Induced by US domestic political factors, the recent trade friction between US and China poses a serious threat to the world economy, experts said.
However, they noted that there is little chance for the friction to develop into a full-scale trade war.
Last week, the US government said it would impose new limits on China's exports of three kinds of textile products to the US, and meanwhile, it said investigation would be carried out on China's wooden bedroom furniture under suspected dumping charges.
On Monday, the US slapped dumping duties on color TVs imported from China.
In response, China canceled a planned trade mission to the United States to sign contracts for soybeans and other farm produce, and China is likely to boost tariffs on some US products.

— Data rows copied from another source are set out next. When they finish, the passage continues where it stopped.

Computed values

| crystal | space group | system | functional | remark | result |
|---|---|---|---|---|---|
| PbMgO3 | R3c | at 600 K | DFT-r2SCAN | - | phonon thermal conductivity in the a direction inside one 100 nm grain 3.2 W/mK; κL along b in a single 100 nm grain 3.2 W/mK; intragrain lattice thermal conductivity along c for a grain size of 100 nm 3.5 W/mK |
| BaCaCuO3 | C2/m | at 600 K | DFT-r2SCAN | - | a-axis lattice thermal conductivity 2.3 W/mK; κ_lat (b axis) 2.7 W/mK; κL along c 1.7 W/mK |
| Ni2MnGeO6 | R3 | - | r²SCAN+U | - | ω_max 731 cm-1; ωLO,max at Γ 720 cm-1; average phonon frequency ⟨ω⟩ 398 cm-1; Debye temperature from the mean lattice vibrational frequency 764 K; widest gap in the phonon density of states 16 cm-1; zero-point vibrational energy (ZPVE) 74.1 meV per atom |
| YSc5N6 | C2/m | - | HSE06 + spin-orbit coupling | - | σ/τ (undoped, 600 K) 0.00089 ×10¹⁸ per Ω m s; σ/τ (undoped, 900 K) 0.036 ×10¹⁸ per Ω m s |
| InVSbF6 | P3 | - | DFT-HSE06 | - | electronic contribution to the dielectric constant 3.07; index of refraction (n) 1.75; optical birefringence 0.083; R (below Eg) 0.075; electronic polarizability αe 14.2 Å³ per formula unit |
| Ga2GeSe | I-42d | at 300 K | DFT-r2SCAN | - | a-axis lattice thermal conductivity 9.9 W/mK; κ_lat (b axis) 9.9 W/mK; κL along c 9.6 W/mK |
| MgAgAs-type ErPdSb | - | mobile holes (h⁺) | DFT-HSE06 | - | absolute Seebeck coefficient S(T = 600 K) at doping level N = 1e+18 cm⁻³ 255 μV/K; absolute Seebeck coefficient S(T = 600 K) at doping level N = 1e+19 cm⁻³ 295 μV/K; absolute Seebeck coefficient S(T = 600 K) at doping level N = 1e+20 cm⁻³ 129 μV/K |
| Ba3Sc2S6 | I4/mmm | mobile holes (h⁺) | HSE06 + spin-orbit coupling | - | absolute Seebeck coefficient S(T = 900 K) at doping level N = 1e+18 cm⁻³ 601 μV/K; absolute Seebeck coefficient S(T = 900 K) at doping level N = 1e+19 cm⁻³ 403 μV/K; absolute Seebeck coefficient S(T = 900 K) at doping level N = 1e+20 cm⁻³ 213 μV/K; absolute Seebeck coefficient S(T = 900 K) at doping level N = 1e+21 cm⁻³ 85 μV/K |
| rock-salt NaBr | - | - | r²SCAN+rVV10 and r²SCAN | - | electron–LO-phonon coupling constant αe 2.42; polaron binding energy E_pol (electron) 67 meV; electron polaron mass 0.52 m₀; Frohlich coupling strength for holes 6.09; averaged LO-phonon energy ELO 27 meV |
| Eu2MgSi2O7 | P-421m | at 300 K | DFT-r2SCAN | - | phonon thermal conductivity in the a direction inside one 100 nm grain 1.8 W/mK; κL along b in a single 100 nm grain 1.8 W/mK; intragrain lattice thermal conductivity along c for a grain size of 100 nm 1.1 W/mK |
| Sr2TiSnO6 | C2/m | - | DFT-r2SCAN | - | percentage change in lattice constant a for a volume change of 1% 0.34; axial strain εb (%) at a volume strain of 1% 0.35; axial strain εc (%) at a volume strain of 1% 0.29 |
| Dy(HCO2)3 | R3m | - | DFT-r2SCAN | without LO-TO splitting | ω_max(Γ) 3069 cm-1 |
| SnTaO3 | C2 | mobile holes (h⁺) | HSE06 + spin-orbit coupling | - | maximum power factor per unit relaxation time (PF/τ) at 300 K 4.4 ×10¹⁰ W/(m K² s); maximum power factor per unit relaxation time (PF/τ) at 600 K 7.7 ×10¹⁰ W/(m K² s); maximum power factor per unit relaxation time (PF/τ) at 900 K 14 ×10¹⁰ W/(m K² s) |
| MoSi2O6 | C2/c | - | r²SCAN+U | - | percentage change in lattice constant a for a volume change of 1% 0.36; axial strain εb (%) at a volume strain of 1% 0.32; axial strain εc (%) at a volume strain of 1% 0.29 |
| AgZn2AlS4 | I-42m | mobile holes (h⁺) | r²SCAN + spin-orbit coupling | - | maximum power factor per unit relaxation time (PF/τ) at 300 K 27 ×10¹⁰ W/(m K² s); maximum power factor per unit relaxation time (PF/τ) at 600 K 41 ×10¹⁰ W/(m K² s); maximum power factor per unit relaxation time (PF/τ) at 900 K 48 ×10¹⁰ W/(m K² s) |
| AgInTeS | Cc | mobile holes (h⁺) | HSE06 + spin-orbit coupling | - | absolute Seebeck coefficient S(T = 600 K) at doping level N = 1e+18 cm⁻³ 575 μV/K; absolute Seebeck coefficient S(T = 600 K) at doping level N = 1e+19 cm⁻³ 382 μV/K; absolute Seebeck coefficient S(T = 600 K) at doping level N = 1e+20 cm⁻³ 216 μV/K; absolute Seebeck coefficient S(T = 600 K) at doping level N = 1e+21 cm⁻³ 101 μV/K |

A tit-for-tat trade war seems imminent. Nevertheless, analysts cited America's emerging protectionism as one of the measures for the Bush administration to reduce its soaring trade deficit and therefore gain more support in next year's presidential election.
According to the American Dow-Jones News Service, although there are US-China trade disputes, both sides preferred to resolve problems through negotiation rather than intensifying them through tariffs.
US Federal Reserve Chairman Alan Greenspan acknowledged that rising trade barriers could make America less competitive.
And Stephen Roach, chief economist and managing director of Morgan Stanley criticized the US government, saying that such moves are actually charging extra taxes on American consumers.
The US has begun seven anti-dumping cases against China this year, targeting products valued at about 1.6 billion US dollars, and the Chinese government has urged the United States to take a fair approach in tackling trade problems, said an Chinese official with the Ministry of Commerce.